See my test code for the complex wavelet domain structural similarity metric (CW-SSIM). Note that I’m also using Eero Simoncelli’s steerable pyramid tools.
/image processing 〆
permalink
Tuesday, April 24th, 2007
CAPIDD
Check out my good friend Steve Hoelzer’s Master’s thesis on reducing blocking artifacts in DCT-coded images (like highly-compressed JPEGs). I enjoyed the clear and concise executive summary.
/image processing 〆
permalink
Friday, November 10th, 2006
Useful Free Software for Video Playback and Format Conversion on Windows
If you ever find yourself needing to do video playback and format conversion with a wide variety of video formats on Windows, I have a few key free pieces of software to recommend:
- VirtualDub: a video capture and processing tool that can very quickly read, manipulate, and write AVI files in many formats (VirtualDubMod, a spinoff, handles even more formats) (Wikipedia description)
- VirtualDub filters: the other great thing about VirtualDub is that there are many plugin filters available that implement a variety of video/image processing algorithms
- ffdshow: a codec (decoder and encoder) package that installs as a native Windows DirectShow filter, enabling playback of many modern video formats in Windows Media Player
- Auto Gordian Knot: a tool for converting DVD video content into XviD or DivX or x264 MPEG4 video
- MediaInfo: reveals the codecs used for video and audio contents within a video file
/image processing 〆
permalink
Friday, April 14th, 2006
Face Time
Creating passionate users is becoming one of my favorite websites. Yesterdays post on why face-to-face matters notes how video chat is very close to face time but lacks in the eye contact department:
Video chat is better than any other form of non face-to-face, because you get facial expressions, tone of voice, body language, AND real-time responsiveness. But—he said there’s still a very unsettling feature for the brain because there’s really no way for BOTH speakers to make eye contact! … there’s no way to have the camera right in your face, in a place where you can still look into the other person’s eyes. Bottom line: You can see the camera or the person’s eyes… but not both.

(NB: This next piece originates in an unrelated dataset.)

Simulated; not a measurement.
{"formula": "MnTiTe4", "space_group": "P2/m", "property": "electric field gradients and quadrupole couplings", "method": {"name": "r²SCAN+rVV10", "program": "dft", "known_error": "In our tests on 74 crystals, none a known magnet or with a U, 83 quadrupole couplings lay typically 10% from the measured ones, but small ones can be far off, and in four salts with nearly degenerate d orbitals Fe's Mössbauer splittings were mostly 1.6 to 3 times too large."}, "notes": ["The gradients are for atoms at rest. Vzz is the tensor's principal value of largest size. A coupling is the size of eQVzz/h, for the isotope's tabulated quadrupole moment Q (Stone, IAEA, INDC(NDS)-0833, 2021). A site's number counts its element's sites in the structure's order.", "Spin–orbit coupling is left out, which can move the gradients at and beside Te. In our tests it moved some heavy elements' by next to nothing, and Bi's in Bi₂Se₃ by over half.", "The gradients are those of the magnetic state, whose order, uneven filling of the orbitals or slight distortion can give a site a gradient or an asymmetry that the structure's symmetry forbids. Where it makes a site's atoms differ, the largest is given. An NQR line leaves out the hyperfine field of that order, which would split it.", "The remaining notes are on the crystal's structure and ground state.", "r²SCAN+rVV10 can give a metal moments that are too large, or that the real one lacks, and can choose the wrong order."], "caution": "Some of these results are doubtful; see the notes after them.", "structure": {"cell": {"a": 6.62, "b": 3.855, "c": 6.389, "beta": 90.58}, "sites": [["Mn", "1a", 0, 0, 0], ["Ti", "1e", 0.5, 0.5, 0], ["Te", "2m", 0.3295, 0, 0.7421], ["Te", "2n", 0.1661, 0.5, 0.2483]], "relaxed_in": "r²SCAN+rVV10", "starting_structure": "a calculated one from the Alexandria database"}, "values": {"sites": {"Mn": {"Vzz_1e21_V_per_m2": 1.49, "asymmetry": 0.45, "Vzz_axis": "at 74° to its shortest bond (to Te)", "isotope": "55Mn", "quadrupole_coupling_size_MHz": 11.9, "highest_NQR_line_MHz": 3.45}, "Ti": {"Vzz_1e21_V_per_m2": 1.95, "asymmetry": 0.9, "isotope": "49Ti", "quadrupole_coupling_size_MHz": 11.6, "highest_NQR_line_MHz": 2.28}, "Te1": {"Vzz_1e21_V_per_m2": 19.8, "asymmetry": 0.26}, "Te2": {"Vzz_1e21_V_per_m2": -20.4, "asymmetry": 0.15}}}, "ground_state": {"method": "r²SCAN+rVV10", "program": "dft", "energy_above_hull_meV_per_atom": 27, "magnetic_order": "ferromagnetic"}, "notes_on_the_results": {"notes": ["By Löwdin's projections, Mn's d orbitals hold 5.53 electrons, and dxy + dx²−y² − (dxz + dyz)/2 − dz² is 0.00, with z along the axis of Vzz. These counts move charge from anions to cations, so they compare only between sites with like neighbours, and to about 0.03 electron. A positive imbalance makes Vzz more positive, but uneven p orbitals, which aren't counted, often outweigh it.", "At Ti, Te1 and Te2, a coarser mesh of k-points may change the gradient by up to a quarter, or by 0.04 × 10²¹ V/m² where it is small.", "Where the asymmetry is near 1, Vzz's sign and axis say little.", "The remaining notes are on the crystal's structure and ground state.", "Another structure of this formula, one built by analogy with a form of TiTaTe₄, in space group P-3m1, lies 14 meV per atom below the crystal."]}, "run_times": {"this_property": ["r²SCAN+rVV10 single point with electric field gradients, 2 runs (6 atoms, spin-polarised): 28 s (1,100 k-points) and 97 s (2,430 k-points) on 16 vCPUs.", "r²SCAN+rVV10 single point (6 atoms, 560 k-points, spin-polarised): 54 s on 16 vCPUs (Intel Xeon).", "Together these used 48 vCPU-minutes."]}}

I wonder if some fancy image processing could be applied so as to give the illusion of eye contact between both parties.
/image processing 〆
permalink
Sunday, March 19th, 2006
Info theory book (free online)
David MacKay provides online copies of his textbook Information Theory, Inference, and Learning Algorithms (in pdf, ps, djvu, & latex formats). You can also buy the dead-tree version.
It’s a very readable text compared to the other things I’ve previously read (or skimmed) on Information Theory.
(via Sotos)
/image processing 〆
permalink
Saturday, January 28th, 2006
ECE 432 Final Report on Face Recognition
Woo hoo! My final report for class is now complete and available in html and markdown text formats. The report describes the eigenface and fisherface techniques for facial recognition and includes MATLAB source code.
/image processing 〆
permalink
Wednesday, November 23rd, 2005
libjpeg is good
Recently for my master’s work, I found that a very nice implementation
of JPEG compression is available from the Independent JPEG
Group. The code and supporting
documents are quite nice and flexible. At
least one of my readers (Steve) will like to hear that it supports compressing
with a user-specified quantization table.
/image processing 〆
permalink
Wednesday, October 26th, 2005
Illusions of Perception
The CVCL (Computational Visual Cognition Lab) at MIT presents a gallery
of perceptual image illusions. The hybrid faces are very
interesting. They combine high and low spatial frequency information to
create a face that changes with viewing distance. (via Ian Rowland
via reddit)
Doh! Right after posting this, I realized that Steve Hoelzer beat me to
the
punch.
Nice scoop, fellow reddit reader.
/image processing 〆
permalink
Tuesday, March 29th, 2005
Image Processing Test Image: The Burger Girl
Here’s a test image I enjoy. Click the image to see an ucompressed 512x512 version (640KB PNG).

/image processing 〆
permalink
Sunday, March 20th, 2005
What makes an image look good?
I gave a presentation on image quality and some related topics
(global and local image phase, steerable pyramid wavelet transforms,
statistical modeling of natural images, and structural image quality).
Some of the most interesting questions resulting from the talk were:
How should one interpret the diagram from the Phase & Perception of
Blur paper — specifically, what do the converging lines represent? My
current interpretation is that they are equal-phase contours
corresponding to a well-localized feature point at any scale.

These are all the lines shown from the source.